Compensation (1999)
7/10
A rich & complex modern silent film.
6 April 2000
This was one of the more interesting and thought-provoking (if not completely successful) films that I saw at Sundance 2000. A (mostly) silent film wherein two stories are told simultaneously (a la _Intolerance_): one at the turn of the century and the other in the present day. The parallel stories examine relationships of young black couples where the female is deaf and the male is hearing. _Compensation_ thus explores relatively uncharted territory: cultural differences between the hearing and the hearing impaired. But not only does the wife/husband team of director Zeinabu Davis & writer Marc Chéry examine deaf/hearing socio-cultural issues, they further enrich (and complicate) the discussion by including issues of race and the AIDS epidemic (paralleled by consumption in the story set at the turn of the century) in the conversation. It's a wonderfully rich and complex film.

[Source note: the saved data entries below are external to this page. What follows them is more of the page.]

Surrogate-model predictions

ML-r2SCAN+rVV10 predicts that Fd-3m Si(110) on I-42d CuBSe2(101) has a work of separation of 1.78 J/m².

ML-r2SCAN+rVV10 gives an InP(110)/K3As(0001) stack a work of separation of 0.53 J/m².

ML-r2SCAN+rVV10 predicts that an AgSbF6(100)/PbBr2(100) stack has a work of separation of 0.33 J/m².

ML-r2SCAN+rVV10 predicts that a PrPt2(100)/NbO(100) stack has a work of separation of 3.37 J/m².

ML-r2SCAN+rVV10 gives a V3Sn(100)/Th(100) stack a work of separation of 3.07 J/m².

ML-r2SCAN+rVV10 predicts that a MgSe2(100)/LiH(100) stack has a work of separation of 0.38 J/m².

ML-r2SCAN+rVV10 gives Fm-3m Rb2TeCl6(110) on Fd-3m Y2Ti2O7(110) a work of separation of 0.53 J/m².

ML-r2SCAN+rVV10 gives a MgB2(10-10)/PdSe2(001) stack (remark: this method failed a lab check: work of separation) a work of separation of 1.64 J/m².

Estimated by a model fitted to DFT

1. 4H-SiC, nitrogen-aluminum pair (N_i–Al_Si): ML-HSE06 E_bind for Fermi level at the conduction band minimum (positive = bound) -0.31 eV
2. cubic Sc2O3, copper-zinc pair (Cu_i–Zn_Sc): estimated HSE06 E_bind for (Zn_Sc–Cu_i)^•• from Zn_Sc^× + Cu_i^•• (positive = bound) 1.04 eV
3. GaN, fluorine-zirconium pair (F_i–Zr_Ga): ML-HSE06 E_bind for (Zr_Ga–F_i)^• from Zr_Ga^• + F_i^× (positive = bound) 0.6 eV
4. β-Ga2O3 [C2/m], Hf on Ga's site next to Nb on Ga's site: ML-predicted HSE06 E_bind for (Hf_Ga–Nb_Ga)^• from Hf_Ga^• + Nb_Ga^× (positive = bound) 0.14 eV
5. monoclinic ZrO2 [P21/c], Nb on Zr's site next to interstitial Na: estimated HSE06 E_bind for (Nb_Zr–Na_i)^• from Nb_Zr^× + Na_i^• (positive = bound) 0.18 eV
6. rutile SnO2 [#136], niobium-calcium pair (NbSn–CaSn): ML-predicted HSE06 E_bind for (Ca_Sn–Nb_Sn)′ from Ca_Sn′′ + Nb_Sn^• (positive = bound) 1.37 eV
7. monoclinic HfO2, hydrogen-arsenic pair (H_i–As_Hf): ML-predicted HSE06 E_bind for (As_Hf–H_i)^× from As_Hf′ + H_i^• (positive = bound) 0.86 eV
8. 2H-WS2 [P63/mmc], Ga on W's site next to interstitial Cl: surrogate HSE06 E_bind for (Ga_W–Cl_i)′ from Ga_W′′ + Cl_i^• (positive = bound) 1.65 eV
These calculated values have been blurred a little, so none is exact

Hf0.5Zr0.5O2 in hafnia's polar orthorhombic form, with Hf and Zr in alternate (001) planes, nearest-neighbor pair of a Sr_Hf substitution and La in place of one Zr atom by approximate HSE06 (remark: the host may rearrange around La_Zr–Sr_Hf(+2); the host may rearrange around Sr_Hf(+2)) → binding energy of the pair in charge state +2 0.8 eV
m-HfO2, extra, interstitial H atom beside C in place of one O atom by approximate HSE06 → +3/+1 level relative to the VBM 2.76 eV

Rough figures, taken from calculations and perturbed at random.

What does approximate HSE06 give for the metastable trap level E_t − E_v (-2/-1) of a defect pair of an yttrium substitutional on hafnium and a fluorine substitutional on oxygen in HfO₂ (hafnium oxide) (Pca2₁)? about 5.6 eV.
Our approximate HSE06 estimate of the pairing energy (> 0 is attractive) for neutral pair from neutral constituents for a defect pair of an indium substitutional on gallium and a beryllium substitutional on gallium in GaAs (gallium arsenide) is about 0.03 eV.
The entry for diffusion of zinc-site calcium via zinc vacancies in ZnO (zinc oxide) (q=-2) records the approximate r2SCAN (0 0 1) in-plane migration barrier as about 1.2 eV.
As for Cr migration by the interstitial mechanism in SiC (P63mc, 4H, charge 0) (remark: At the highest saddle the closed shell isn't the lowest electronic state; If the spin changes on the way, to 2 unpaired electrons, the barrier in r2SCAN in the smaller cell could be as low as 3.01 eV; If the spin changes on the way, to 4 unpaired electrons, the barrier in r2SCAN could be as low as 2.60 eV; If the spin changes on the way, to 4 unpaired electrons, the barrier in HSE06 could be as low as 2.50 eV), the (0 0 1) in-plane migration barrier with approximate r2SCAN comes out at 3.5 eV.
System: substitutional Te on the Ge site at the GaAs/Ge(001) interface (0.78×10¹⁴ per cm²); functional: approximate r2SCAN; energy of segregation from the germanium interior to the interface: -0.25 eV.
For a system consisting of a-Ti₀.₅₀Si₀.₅₀/Si (wide contact sample 1, dopant: P_Si, plane 5, site 8, NN: 4 Si), the approximate r²SCAN (Ansatz, unrelaxed) ΔSBH for electrons is about -0.4 eV.
Note that the approximate r²SCAN+rVV10 with HSE06 band edges electron barrier from the bottom layer into the top layer for a vertical WSeTe/WSi₂N₄ heterostructure of monolayers is about 0.2 eV.
For the energy of the highest-lying transition state in which the impurity atom moves of Be migration by the vacancy mechanism in Al2O3 (C2/m, θ-phase, on Al's site, paired with a vacancy of Al, charge -4) (remark: The guest and the vacancy have formal charges of one sign, so they may repel, and be kept together only by the definition), approximate r2SCAN yields 2.17 eV.
Machine-learning estimates, not calculations

Ru (10-11) (P6_3/mmc) on LaVO4 (010) (P2_1/c) was studied in ML-predicted r2SCAN+rVV10 (remark: this method failed a lab check: work of separation), where its ideal work of separation (W_sep) equals 1.21 J/m2. Fm-3m Pt(110) on R-3m RbTmS2(10-14) was studied in ML-predicted r2SCAN+rVV10 (remark: this method failed a lab check: work of separation), where its ideal work of separation (W_sep) equals 1.73 J/m2.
Rough figures, taken from calculations and perturbed at random.

For Tl_Ge at the GaAs/Ge(110) heterointerface (1.46×10¹⁴ cm⁻²), the approximate r²SCAN segregation energy (from the interior of Ge) is about -0.1 eV.
For substitutional P on Ge or Si sites at the Si0.5Ge0.5/Ge(001) interface (1.55×10¹⁴ cm⁻²) (remark: the alloy is an ordered stand-in), the approximate r²SCAN segregation energy (from the interior of Si0.5Ge0.5) is about 0.1 eV.
Within approximate HSE, the segregation energy (from the interior of Ge) for P_Ge at the GaAs/Ge(110) heterointerface (1.46×10¹⁴ cm⁻²) comes to -0.08 eV.
Modelling Cl as an interstitial at the interface of In0.25Ga0.75N on GaN(0001) (2.85×10¹⁴ per cm²) with approximate r²SCAN, one finds that the segregation energy (from the interior of In0.25Ga0.75N) is -0.30 eV.
We consider the Si-for-Al or Si-for-In substitution at the heterointerface of In0.5Al0.5As on (001)-oriented InP (1.43×10¹⁴ cm⁻²), for which the approximate HSE segregation energy (from the interior of In0.5Al0.5As) is -0.24 eV.
Going by approximate r²SCAN, the segregation energy (from the interior of Ge) for substitutional Al on Ge or Si sites at the Si0.5Ge0.5/Ge(001) interface (1.55×10¹⁴ cm⁻²) (remark: the alloy is an ordered stand-in) should be about 0.07 eV.
At the approximate r²SCAN level, the segregation energy (from the interior of Al0.25Ga0.75N) for C replacing N at the interface between Al0.25Ga0.75N and the GaN(0001) substrate (2.85×10¹⁴ cm⁻²) is about -0.39 eV.
The approximate r²SCAN value of the segregation energy (from the interior of GaN) for Al in place of Ga or In at the interface of In0.25Ga0.75N on GaN(0001) (0.71×10¹⁴ per cm²) is about -0.08 eV.
Using approximate HSE, we find that the segregation energy (from the interior of Si) for Pb replacing Ge or Si at the interface between Si0.75Ge0.25 and the Si(001) substrate (1.69×10¹⁴ cm⁻²) (remark: the alloy is an ordered stand-in) is -0.02 eV.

The only criticism I would aim at _Compensation_ is the _Intolerance_-like narrative structure. It didn't really work for D.W. Griffith to tell multiple stories in completely unrelated time periods and locations connected primarily by thematic material. While the technique works better here (partly because it's only two stories instead of four), it still feels a little forced. The two stories SO closely parallel each other that at times I felt like saying (as I did with _Intolerance_): "Okay, already! I get the point! You don't have to pound it into my head twice!" (Perhaps if you really liked _Intolerance_ you will like this aspect of the film more than I did.)

Aside from the narrative and thematic aspects of _Compensation_ the filmmaking is quite experimental, although not in any avant-garde sense of the word. Davis has created a (mostly) silent film for the deaf and hearing alike. In the few scenes where sync sound is used the film's dialogue is subtitled. It is probably one of the first modern films (since the advent of sync-sound) whose implicit design is intended to communicate equally with both deaf and hearing audiences.

Davis and Chéry are to be commended for creating a beautiful film. Ironically, _Compensation_ makes an important step forward in the development of the film medium by taking a step backward into film history and re-examining the nature of the medium and the many ways in which it can be used to communicate.